Two of the three officers, all of whom are still working for the police in desk jobs, were charged with aggravated voluntary violence. A third, Marc-Antoine Castelain, was accused of voluntary violence leading to permanent injury.

Castelain was given a one-year suspended prison sentence. He was banned from public police duties for five years.

The judges at the criminal court of Seine-Saint-Denis in the Paris suburb of Bobigny ruled on Friday that the injury caused to Luhaka could not be considered a permanent disability. Rape charges initially brought against Castelain were dropped before the trial.
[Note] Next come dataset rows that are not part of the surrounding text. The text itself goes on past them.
A fitted model's guesses for possibly hypothetical materials (not simulated directly).

[ML-DFT (r2SCAN)] FeZr₂NbO₈ in I4̄2m: static dielectric constant = 70
[ML-r2SCAN and r2SCAN+rVV10] gallium(III) sulfide in Imm2: static dielectric constant = 9.0
[ML-r2SCAN and HSE06] BaSrHfS₄ in P1: static dielectric constant = 23.9
[ML-DFT (r2SCAN)] Rb2HPO3 in Pnma: static dielectric constant = 6.43
[ML-DFT (r2SCAN)] CdLa₂O₄ in Fd3̄m: static dielectric constant = 18.2
[ML-r2SCAN and r2SCAN+rVV10] CsZn₃I₇ in P3m1: static dielectric constant = 7.3
[ML-DFT (r2SCAN)] Sm2O2(O2) in P-3m1: static dielectric constant = 13.0
[ML-DFT (r2SCAN)] CuInZrO₄ in Imma: static dielectric constant = 21.0
[ML-DFT (r2SCAN)] RbKZnSn in P2₁/m: static dielectric constant = 13.5
[ML-DFT (r2SCAN)] Lu₃GaO₆ in R3̄: static dielectric constant = 12.5
[ML-DFT (r2SCAN)] Sr₂ThF₈ in I4/mmm: static dielectric constant = 8.4
[ML-hybrid DFT (HSE06)] Sr₅Sc₆O₁₄ in Fdd2: static dielectric constant = 21.9
[ML-r2SCAN+U and HSE06] SrCrF5 in P3m1: static dielectric constant = 6.7
[ML-r2SCAN+U and HSE06] Mg₂CrTaO₆ in P2₁/m: static dielectric constant = 25.9
[ML-DFT (r2SCAN)] RbLaCr2O8 in P4/nnc: static dielectric constant = 8.8
[ML-r2SCANh] LiGa₂Cu₃AgO₇ in P1̄: static dielectric constant = 11.6
[ML-r2SCAN and HSE06] Li₈NbO₆ in P1̄: static dielectric constant = 12.6
[ML-DFT (r2SCAN)] zirconium pyroarsenate in C2/c: static dielectric constant = 10.6
[ML-r2SCAN and HSE06] Ba₂PbCeO₆ in R3̄: static dielectric constant = 29.4
[ML-r2SCANh] Sr₂Lu₂Am₂PtO₉ in C2/c: static dielectric constant = 20.3
[ML-r2SCAN+U and HSE06] SmZnFeSnO₆ in Pc: static dielectric constant = 18.6
[ML-DFT (r2SCAN)] Al₂SbAs in Pmn2₁: static dielectric constant = 11.4
[ML-r2SCAN+U, with HSE06's ε∞] BaCd₃Ge₄S₁₂ in P6̄m2: static dielectric constant = 10.2
[ML-r2SCAN+U and HSE06] SrNbO₃ in P2₁/m: static dielectric constant = 17.3
[ML-DFT (r2SCAN)] CaMnSb₄O₁₂ in Pbam: static dielectric constant = 12.4
[ML-DFT (r2SCAN)] LiAgNp₂O₂Te₂ in P4̄m2: static dielectric constant = 22.5
[ML-r2SCAN and r2SCAN+rVV10] bismuth sulfide in Pnma: static dielectric constant = 68
[ML-r2SCAN+U and HSE06] Na2CuTiO4 in P-1: static dielectric constant = 21.1
[ML-r2SCANh] SrZnGa₄O₈ in Imm2: static dielectric constant = 13.8
[ML-DFT (r2SCAN)] WTeO₆ in Fm3̄m: static dielectric constant = 31.4
[ML-r2SCAN+U and HSE06] Li₂Fe₂O₃ in C2: static dielectric constant = 13.5
[ML-DFT (r2SCAN)] K₂Ba₂H₄IO₆F in Cmcm: static dielectric constant = 9.9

Two other officers, Jérémie Dulin and Tony Hochart, who were found to have hit Luhaka during his arrest, were each given three months suspended sentences and banned from public police duties for two years.

The three officers claimed they were acting in self-defence. Their lawyers told the court that the use of force was legitimate, necessary and proportionate. Castelain’s lawyer said that accusations of racism against his client were unfounded.

Luhaka, now 29, was a young sports mentor at the time of the attack and was due to start a career as a professional footballer in Belgium. After the attack he gave up football, moved neighbourhood and now lives with his mother, rarely going out.

Before the trial, he told Le Parisien: “I died that day.” He told reporters before the verdict that the length of the sentence did not matter to him as long as the officers were found guilty and that the truth was told.

The prosecutor Loïc Pageot had sought a three-year suspended prison sentence for Castelain and judged Luhaka’s injury to be a permanent disability. He sought shorter suspended prison sentences for the other two officers.

“We need a police that protects us, not police officers like these who employ gratuitous violence,” he told the court on Thursday, describing the violence as unnecessary and “vengeful” as Luhaka did not pose an immediate threat.

After the trial, Luhaka’s lawyer, Antoine Vey, said the verdict was a “victory” that confirms that “Theo was a victim and did nothing to justify being arrested”.

However, angry protesters at the courthouse shouted for police to serve prison sentences. “It is a masquerade to have a suspended for mutilating Theo for life,” Samia El Khalfaoui, one of the protesters, whose brother Souheil was killed by a police officer in 2021, said.

Most cases against police officers for voluntary violence are dismissed before reaching trial in France, and in 2021 less than 15% of guilty judgments resulted in actual jail time served, official data shows.